Visualization recommendation in a natural setting
by Ties de Kock
Data visualization is often the first step in data analysis. However, creating visualizations is hard: it depends on both knowledge about the data and design knowledge. While more and more data is becoming available, appropriate visualizations are needed to explore this data and extract information. Knowledge of design guidelines is needed to create useful visualizations, that are easy to understand and communicate information effectively.
Visualization recommendation systems support an analyst in choosing an appropriate visualization by providing visualizations, generated from design guidelines implemented as (design) rules. Finding these visualizations is a non-convex optimization problem where design rules are often mutually exclusive: For example, on a scatter plot, the axes can often be swapped; however, it is common to have time on the x-axis.
We propose a system where design rules are implemented as hard criteria and heuristics encoded as soft criteria that do not need to be satisfied, that guide the system toward effective chart designs. We implement this approach in a visualization recommendation system named OVERLOOK , modeled as an optimization problem implemented with the Z3 Satisfiability Modulo Theories solver. Solving this multi-objective optimization problem results in a Pareto front of visualizations balancing heuristics, of which the top results were evaluated in a user study using an evaluation scale for the quality of visualizations as well as the low-level component tasks for which they can be used. In evaluation, we did not find a difference in performance between OVERLOOK and a baseline of manually created visualizations for the same datasets.

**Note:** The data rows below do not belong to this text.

Simulation summary

When ordered Cu3Sb0.5As0.5 [#199] is calculated with r2SCAN meta-GGA, the formation energy is 0.05 eV/atom.
When the (20-21) surface of TiMoC2 [#194] is calculated with r2SCAN meta-GGA, the surface energy is 2.98 J/m2.
When Ag_i in Mg14GeTe16 [#35] is calculated with r²SCAN+rVV10 (remark: in a cell of 31 atoms), the volume that one added Ag atom takes up is 23.8 Å³.
When ordered Sn0.1Ge0.9 [#4] is calculated with r2SCAN meta-GGA, the net magnetic moment is 0.00 μB/atom.
When Fe5Ga2Al [#139] is calculated with r2SCAN meta-GGA, the density is 7.35 g/cm³, the energy above competing phases is 91 meV/atom, the cohesive energy is 4.15 eV/atom and the states at Fermi level is 0.56 per eV per atom.
When Zn2GaTaN4 [#61] is calculated with HSE06 hybrid DFT, the calculated band gap is 3.43 eV.
When ScTc4As2 [#136] is calculated with r2SCAN meta-GGA, the volume is 15.8 Å³/atom.
When Ni21Sn2B6 [#225] is calculated with r2SCAN meta-GGA, the calculated band gap is 0.00 eV.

First-principles data

When potassium terbium bromide (K3TbBr6) (P21/c) is calculated with r2SCAN+rVV10, the elongation of the Wulff polyhedron is 1.06, the Wulff shape flatness is 1.03, the Wulff area fraction of the main facet family is 22 %, the Wulff-averaged surface energy is 0.26 J m-2, the formation energy ΔEf for a 5 nm crystallite is -1.997 eV/atom and the Wadell sphericity of the Wulff polyhedron is 0.95.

{"formula": "Cd3Zn5Te8", "sg": "P1", "case": "As_Te center (site 7 of 8), on 1 of 16 sublattice sites", "xc": "r²SCAN", "substitution energy [eV]": 1.33}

We demonstrated OVERLOOK, a system that creates visualization prototypes based on formal rules and ranks them using the scores from both hard- and soft criteria. The visualizations from OVERLOOK were evaluated in a user study for quality. We demonstrate that the system can be used in a realistic setting. The results lead to future work on learning weights for partial scores, given a low-level component task, based on the human quality annotations for generated visualizations.